The other issue is to stop overbooking every single flight and allow some slack to handle these unexpected situations that inevitably come up.

x1798DE|9 years ago

I don't understand the hate for overbooking flights. Most of the time, I don't care at all about the system where flights are overbooked, because most of the time I don't get bumped. When they do overbook a flight and I've blocked out more time than I need for travel, I can make a few hundred dollars (not bad even in vouchers since I usually tend to fly the same route with the same airlines frequently enough) for the inconvenience and it's voluntary and cleared through a bidding process, meaning that usually the person who gets bumped is the person who is least inconvenienced by it.

It's a pretty low cost to customers (I've never met anyone who was unhappy that they got bumped, because the kind of people who don't want to get bumped don't opt-in) and it actually delivers returns in the form of lower ticket prices, since if they were underutilizing the space in the planes, it would be more costly to operate.

It seems to me that the problem with this situation was not overbooking, it was that for whatever reason they did not use the generally well-received bidding system to allow the people who were going to be bumped to select themselves.

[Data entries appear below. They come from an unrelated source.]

# Values estimated by a neural network for known or invented materials (not first-principles results)

We ran ML-r²SCAN on Zr2Cd3In3 (space group Pmmm, orthorhombic) and found that its bulk modulus is 89 GPa.
We ran ML-HSE06 on Na6O(SeO4)2 (space group Fm-3m, cubic) and found that its ion-clamped dielectric constant is 2.3.
When ML BiOCl supported on NbS2 is calculated with ML-r²SCAN+rVV10 with HSE06 band edges (remark: this method failed a lab check), the electron Schottky barrier is 1.6 eV.
We ran ML-DD-r²SCANH on Sr3Ac4Y6Te12S6 (space group Pnma, orthorhombic) and found that its estimated band gap is 1.7 eV.
When the Ti4AlC2(210) surface (space group Cmcm, orthorhombic) is calculated with ML-r²SCAN, the γ_surf is 2.1 J/m2.
We ran ML-r²SCAN on the (110) surface of Pd2ScSn (space group Cmcm) and found that its γ_surf is 1.3 J/m2.
We ran an ML model of a dielectric-dependent hybrid+SOC on the junction between SrZrO3 and BaxPb1−xZrO3 (x = 0.5), coherently strained to (001)-oriented KNbO3 (remark: this method failed a lab check) and found that its conduction band offset E_c(Ba0.5Pb0.5ZrO3) − E_c(SrZrO3) is -0.8 eV.
When Be vacancy migration in chalcopyrite BeGeP2 (ion charge: 2, path: the easiest) is calculated with ML-r²SCAN on a learned potential's paths, the activation barrier for hopping is 2.2 eV.
When Lu11Os14Ta4B2O20 (space group P4/mmm) is calculated with ML-r²SCAN, the modulus of rigidity (G) is 114 GPa.
We ran an ML model of the study of a defect (r²SCAN, against HSE06's band edges) on interstitial H in ZnBe4Te5 (space group Cmc21) (remark: further charges may be stable) and found that its ΔE_f of the defect at midgap under optimal growth conditions for its formation is 1.5 eV.
When Be3Zr on amorphous ZrO2 is calculated with ML-r²SCAN (remark: a learned potential made the glass; this method failed a lab check), the effective metal work function is 3.8 eV.
We ran ML-r²SCAN on Sr6GaZn (space group Amm2, orthorhombic) and found that its plasma frequency ω_p is 2.0 eV.
When the NaCl(210) surface (space group Fm-3m, cubic) (from the bulk band edges) is calculated with ML-HSE06, the ionization potential (IP) is 7.6 eV.
We ran ML-r²SCAN on Bi2Se (space group P-3m1, trigonal) and found that its bulk modulus is 29 GPa.
We ran ML-HSE06 on O-site Ta in Li2O2 (space group Pnnm, orthorhombic) (remark: further charges may be stable) and found that its (+1/0) thermodynamic transition level above the valence band edge is 2.6 eV.
We ran ML-HSE06+SOC on In0.9375Al0.0625As0.875Sb0.125/In0.625Ga0.375As on GaSb(001) (remark: this method failed a lab check) and found that its valence band offset E_v(In0.9375Al0.0625As0.875Sb0.125) − E_v(In0.625Ga0.375As) is 0.0 eV.
When Ca2GdRuO6 (space group Pc) is calculated with ML-r²SCAN, the formation enthalpy is -2.7 eV/atom.
When largely disordered CrHf on amorphous ZrO2 is calculated with ML-r²SCAN (remark: a learned potential made the glass), the unrelaxed work of separation is 4.6 J/m2.
When MgZn3Ag3Ge2P4Pt2 (space group C2, monoclinic) is calculated with ML-r²SCAN, the plasma frequency ω_p is 3.0 eV.
We ran ML-r²SCAN on a single hafnium impurity atom in Ge (space group Im-3m, cubic) and found that its enthalpy of solution from the pure element is 0.3 eV.
We ran ML-r²SCAN on the Ti(Fe) alloy at 900 K and found that its Gibbs free energy of grain boundary segregation is -0.4 eV.
We ran ML-r²SCAN with HSE06 band edges on ZnO(000-1) contacted by Ti4P3 (remark: this method failed a lab check) and found that its electron Schottky barrier is 0.1 eV.
When an Au vacancy in Mg3AuGaO6 (space group R3m, rhombohedral) is calculated with ML-HSE06 (remark: further charges may be stable), the (+1/0) thermodynamic transition level above the valence band edge is 0.6 eV.
When the junction between CaxPb1−xSnO3 (x = 0.5) and SrxCa1−xSnO3 (x = 0.5), coherently strained to (001)-oriented SrTiO3 is calculated with an ML model of a dielectric-dependent hybrid+SOC (remark: this method failed a lab check), the valence band offset E_v(Ca0.5Pb0.5SnO3) − E_v(Sr0.5Ca0.5SnO3) is 1.6 eV.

On a full plane, what are the chances that you can't find 4 people willing to give up their seats for $1000 (or even less)?

jhulla|9 years ago

Overbooking guarantees near 100% utilization. As you observed, it also leads to regular situations where a gate agent has to prioritize customers into limited slots. If overbooking and gate agents predictably end up destroying customer goodwill, then the practice has to be reconsidered.

dragontamer|9 years ago

Which means increased costs, especially since every other airline is also overbooking flights. Free-market is an asshole in this case: gotta overbook to compete.

jamie_ca|9 years ago

This issue wasn't overbooking - they had mechanical failure on the scheduled aircraft and had to swap in a smaller plane.

The problem here was not detecting that the flight was _now_ overbooked after reducing the available seats.

e40|9 years ago

They will never do that, since it impacts profit.